The other question is how can I add my externally trained model to this code?

This is my whole code

import pandas as pd  
from collections import OrderedDict  
import pytz  
from zipline.api import order, record, symbol, set_benchmark, order_target_percent, get_open_orders  
import zipline  
import matplotlib.pyplot as plt  
from datetime import datetime  
from sklearn.ensemble import RandomForestClassifier  
from collections import deque  
import numpy as np

full_file_path = "AAPL.csv"  
data = OrderedDict()  
data['AAPL'] = pd.read_csv(full_file_path, index_col=0, parse_dates=['date'])  
data['AAPL'] = data['AAPL'][["open","high","low","close","volume"]]  
print(data['AAPL'].head())


panel=pd.Panel(data)

panel.minor_axis =["open","high","low","close","volume"]  
panel.major_axis = panel.major_axis.tz_localize(pytz.utc)

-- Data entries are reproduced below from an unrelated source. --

Relaxed surfaces of AsMo5Ba6O24 (P-1)

Miller indices refer to the conventional cell with roughly a = 12.5 Å, b = 15.8 Å, c = 7.5 Å, alpha = 90.0°, beta = 119.9°, gamma = 108.4°. A slab's termination, or an adsorbate's site, needn't be the most stable one. Unless it was free, the lattice is the bulk crystal's, which may come from another functional.

A (001) slab with H added as an adsorbate (4 As, 24 Ba, 1 H, 20 Mo and 96 O atoms, net moment 3 μB), relaxed in r2SCAN with the first 48 atoms held:
145
Lattice="12.504 0 0 -4.9693 15.0404 0 0 0 27.4023" pbc="T T F"
O 2.023 2.36 6.748
O 9.499 4.947 6.749
O 4.276 10.162 6.748
O 11.624 0.248 6.799
O 1.66 5.207 6.773
O 4.442 7.279 6.789
O 9.173 7.793 6.809
O -0.484 9.864 6.798
O 6.955 12.438 6.778
O -0.768 12.716 6.762
O 2.148 14.825 6.873
O 7.321 2.622 6.978
Ba 3.114 0.023 7.626
Ba 10.45 2.558 7.656
Ba 0.63 7.554 7.707
Ba 8.073 10.121 7.736
Ba 3.146 12.519 7.678
As 6.883 1.14 7.79
Mo 1.823 3.774 7.766
Ba 5.617 4.994 7.761
Mo 9.344 6.351 7.786
Mo 4.385 8.737 7.763
Mo -0.624 11.303 7.789
Mo 6.826 13.857 7.796
O 5.347 1.314 8.436
O 0.293 3.624 8.692
O 3.33 3.93 8.733
O 7.832 6.167 8.737
O -1.634 6.453 8.726
O 2.877 8.702 8.739
O 5.934 8.817 8.653
O -2.14 11.206 8.741
O 0.901 11.433 8.729
O 5.306 13.704 8.746
O -4.14 13.975 8.709
O 8.188 1.447 8.859
O 2.088 1.324 9.786
O 11.576 1.255 9.823
O 9.543 3.833 9.845
O 4.587 6.347 9.839
O 9.13 8.744 9.828
O -0.82 13.822 9.793
O 2.159 13.804 9.846
O 6.551 3.817 9.948
O 1.609 6.25 9.864
O -0.389 8.874 9.853
O 4.293 11.193 9.939
O 7.135 11.388 9.92
Mo 0.59 1.297 10.749
Ba 4.358 2.496 10.821
Mo 3.106 6.285 10.822
Mo -1.89 8.811 10.806
As 5.736 11.454 10.826
Mo 0.652 13.804 10.788
Ba 9.346 0.024 10.909
Mo 8.078 3.812 10.856
Ba -0.673 5.037 10.855
Ba 6.85 7.571 10.859
Ba 1.895 10.062 10.888
Ba -3.122 12.599 10.896
O 5.635 0.248 11.744
O 5.53 9.971 11.7
O 0.628 2.739 11.777
O 3.141 4.823 11.817
O 8.101 5.275 11.848
O -1.872 7.361 11.819
O 3.088 7.738 11.831
O -1.943 10.257 11.821
O 0.611 12.361 11.808
O 5.626 12.809 11.786
O -4.34 14.911 11.782
O 8.12 2.367 11.872
O 10.629 1.095 13.093
O 5.609 3.605 13.056
O 10.567 4 13.084
O 0.61 6.084 13.071
O 5.545 6.52 13.073
O 8.054 8.613 13.111
O 0.598 8.985 13.069
O 3.051 11.123 13.14
O 8.032 11.482 13.097
O -1.929 13.588 13.143
O 3.087 14.036 13.082
O 3.165 1.384 13.215
Ba 6.782 1.281 14.013
Ba 1.833 3.769 14.036
Ba 9.353 6.32 14.043
Ba -0.638 11.318 14.031
Ba 6.851 13.805 14.008
Mo 10.57 2.55 14.096
Mo 5.581 5.058 14.064
Mo 0.61 7.536 14.08
Ba 4.296 8.849 14.06
Mo 8.075 10.059 14.132
Mo 3.07 12.597 14.109
As -2.028 14.948 14.095
O 4.382 0.171 14.988
O 9.07 2.51 15.05
O 4.098 4.994 15.045
O 7.067 5.108 15.039
O -0.884 7.507 15.05
O 2.116 7.538 15.025
O -3.43 15.036 14.997
O -0.458 2.624 15.081
O 6.575 10.028 15.092
O -2.912 10.118 15.064
O 1.562 12.627 15.051
O 4.555 12.625 15.085
O 0.843 5.184 16.146
O 0.424 9.902 16.144
O 10.822 0.169 16.162
O 5.813 2.635 16.154
O 10.304 4.963 16.24
O 5.315 7.442 16.176
O 8.351 7.748 16.175
O 3.264 10.182 16.237
O 7.836 12.422 16.187
O -1.616 12.73 16.174
O 2.812 14.995 16.19
O 2.756 2.558 16.291
As 1.797 10.237 17.043
Mo 9.311 0.074 17.121
Mo -0.647 5.061 17.135
Mo 6.834 7.603 17.121
Mo -3.14 12.565 17.114
Ba 0.591 1.267 17.177
Mo 4.323 2.583 17.153
Ba 8.043 3.813 17.198
Ba 3.104 6.273 17.151
Ba -1.834 8.824 17.188
Ba 5.522 11.344 17.228
Ba 0.594 13.839 17.236
O 9.187 1.513 18.114
O -0.472 3.632 18.13
O 4.312 4.031 18.146
O 7.006 6.175 18.121
O -0.726 6.495 18.146
O 1.929 8.793 18.149
O 6.648 9.022 18.134
O -2.954 11.134 18.11
O 1.61 11.533 18.065
O 4.477 13.694 18.141
O -3.301 13.981 18.132
O 4.437 1.148 18.152
H 1.847 9.137 19.046

A (001) slab (4 As, 24 Ba, 20 Mo and 96 O atoms, net moment 4 μB), relaxed in r2SCAN with the first 48 atoms held:
144
Lattice="12.504 0 0 -4.9693 15.0404 0 0 0 27.4023" pbc="T T F"
O 2.023 2.36 6.748
O 9.499 4.947 6.749
O 4.276 10.162 6.748
O 11.624 0.248 6.799
O 1.66 5.207 6.773
O 4.442 7.279 6.789
O 9.173 7.793 6.809
O -0.484 9.864 6.798
O 6.955 12.438 6.778
O -0.768 12.716 6.762
O 2.148 14.825 6.873
O 7.321 2.622 6.978
Ba 3.114 0.023 7.626
Ba 10.45 2.558 7.656
Ba 0.63 7.554 7.707
Ba 8.073 10.121 7.736
Ba 3.146 12.519 7.678
As 6.883 1.14 7.79
Mo 1.823 3.774 7.766
Ba 5.617 4.994 7.761
Mo 9.344 6.351 7.786
Mo 4.385 8.737 7.763
Mo -0.624 11.303 7.789
Mo 6.826 13.857 7.796
O 5.347 1.314 8.436
O 0.293 3.624 8.692
O 3.33 3.93 8.733
O 7.832 6.167 8.737
O -1.634 6.453 8.726
O 2.877 8.702 8.739
O 5.934 8.817 8.653
O -2.14 11.206 8.741
O 0.901 11.433 8.729
O 5.306 13.704 8.746
O -4.14 13.975 8.709
O 8.188 1.447 8.859
O 2.088 1.324 9.786
O 11.576 1.255 9.823
O 9.543 3.833 9.845
O 4.587 6.347 9.839
O 9.13 8.744 9.828
O -0.82 13.822 9.793
O 2.159 13.804 9.846
O 6.551 3.817 9.948
O 1.609 6.25 9.864
O -0.389 8.874 9.853
O 4.293 11.193 9.939
O 7.135 11.388 9.92
Mo 0.59 1.297 10.75
Ba 4.357 2.502 10.823
Mo 3.105 6.288 10.822
Mo -1.891 8.813 10.805
As 5.736 11.45 10.826
Mo 0.652 13.806 10.787
Ba 9.346 0.024 10.913
Mo 8.078 3.812 10.857
Ba -0.678 5.032 10.852
Ba 6.852 7.568 10.865
Ba 1.9 10.061 10.887
Ba -3.129 12.602 10.889
O 5.638 0.25 11.743
O 5.533 9.967 11.701
O 0.63 2.74 11.776
O 3.14 4.828 11.818
O 8.103 5.275 11.848
O -1.877 7.364 11.82
O 3.09 7.74 11.833
O -1.951 10.264 11.813
O 0.621 12.361 11.807
O 5.627 12.802 11.792
O -4.34 14.91 11.784
O 8.116 2.366 11.872
O 0.569 8.988 13.033
O 10.637 1.089 13.09
O 5.596 3.613 13.068
O 10.563 3.989 13.084
O 0.583 6.079 13.055
O 5.546 6.525 13.086
O 8.056 8.614 13.126
O 8.057 11.483 13.119
O -1.912 13.589 13.112
O 3.095 14.034 13.097
O 3.154 1.384 13.204
O 3.049 11.104 13.158
Ba 6.784 1.292 14.017
Ba 1.834 3.785 14.039
Mo 0.607 7.541 14.047
Ba -0.66 11.329 13.992
Ba 6.846 13.792 14.013
Mo 10.576 2.54 14.098
Mo 5.58 5.064 14.08
Ba 9.364 6.321 14.051
Ba 4.328 8.851 14.08
Mo 3.066 12.588 14.115
As -2.018 14.94 14.078
Mo 8.095 10.056 14.153
O 4.395 0.154 14.964
O 7.077 5.103 15.039
O 2.133 7.537 14.955
O -3.417 15.002 14.985
O 9.075 2.479 15.05
O -0.444 2.608 15.075
O 4.098 5.005 15.063
O -0.857 7.521 15.058
O 6.598 10.027 15.117
O -2.89 10.098 15.08
O 1.56 12.588 15.058
O 4.539 12.573 15.108
O 0.497 9.906 16.051
O 10.824 0.148 16.162
O 5.807 2.651 16.162
O 10.319 4.901 16.179
O 0.854 5.186 16.166
O 5.355 7.422 16.169
O 8.391 7.728 16.209
O 7.856 12.418 16.191
O -1.589 12.688 16.161
O 2.814 14.962 16.175
O 2.751 2.534 16.251
O 3.341 10.044 16.458
Mo 9.308 0.051 17.115
Mo 4.301 2.613 17.14
Mo -0.657 5.003 17.117
Ba 3.07 6.355 17.142
Mo 6.862 7.578 17.136
As 1.808 10.21 17.112
Mo -3.112 12.536 17.108
Ba 0.611 1.231 17.168
Ba 8.056 3.799 17.196
Ba -1.771 8.794 17.246
Ba 0.574 13.868 17.228
Ba 5.57 11.33 17.275
O 1.381 8.727 17.924
O 1.576 11.564 18.032
O 9.169 1.49 18.106
O -0.486 3.561 18.095
O 4.245 4.071 18.116
O 7.024 6.146 18.13
O -2.943 11.105 18.105
O 4.482 13.678 18.14
O -3.244 13.955 18.125
O 4.412 1.187 18.154
O -0.812 6.408 18.153
O 6.661 8.992 18.153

def initialize(context):  
    context.window_length=10  
    context.classifier=RandomForestClassifier()  
    context.recent_prices=deque(maxlen=context.window_length+2)  
    context.X=deque(maxlen=500)  
    context.Y=deque(maxlen=500)  
    context.predi=0  
    set_benchmark(symbol("AAPL"))


def handle_data(context, data):  
    context.recent_prices.append(data['AAPL'].price)  
    if len(context.recent_prices)==context.window_length+2:  
        changes=np.diff(context.recent_prices)>0  
        context.X.append(changes[:-1])  
        context.Y.append(changes[-1])  
    if len(context.Y)>=100:  
        context.classifier.fit(context.X,context.Y)  
        context.predi=context.classifier.predict(changes[1:])  
        order_target_percent('AAPL',context.predi)  
        record(prediction=int(context.predi))


perf = zipline.run_algorithm(start=datetime(2011, 1, 5, 0, 0, 0, 0, pytz.utc),  
                      end=datetime(2012, 3, 1, 0, 0, 0, 0, pytz.utc),  
                      initialize=initialize,  
                      capital_base=100000,  
                      handle_data=handle_data,  
                      data=panel)

import matplotlib.pyplot as plt  
from matplotlib import style


style.use("ggplot")

perf.portfolio_value.pct_change().fillna(0).add(1).cumprod().sub(1).plot(label='portfolio')  
perf.AAPL.pct_change().fillna(0).add(1).cumprod().sub(1).plot(label='benchmark')  
plt.legend(loc=2)

plt.show()
1 response

The error reads like the data coming from zipline is being output in a different shape than in the Quantopian environment. I'd print out some DataFrame shapes and see what each function is expecting.

To include your ML findings, you can either add it in handle_data, as a CustomFactor, or consider running the pipeline (rather than the algorithm as a whole) and treating your offline development as more of a research environment.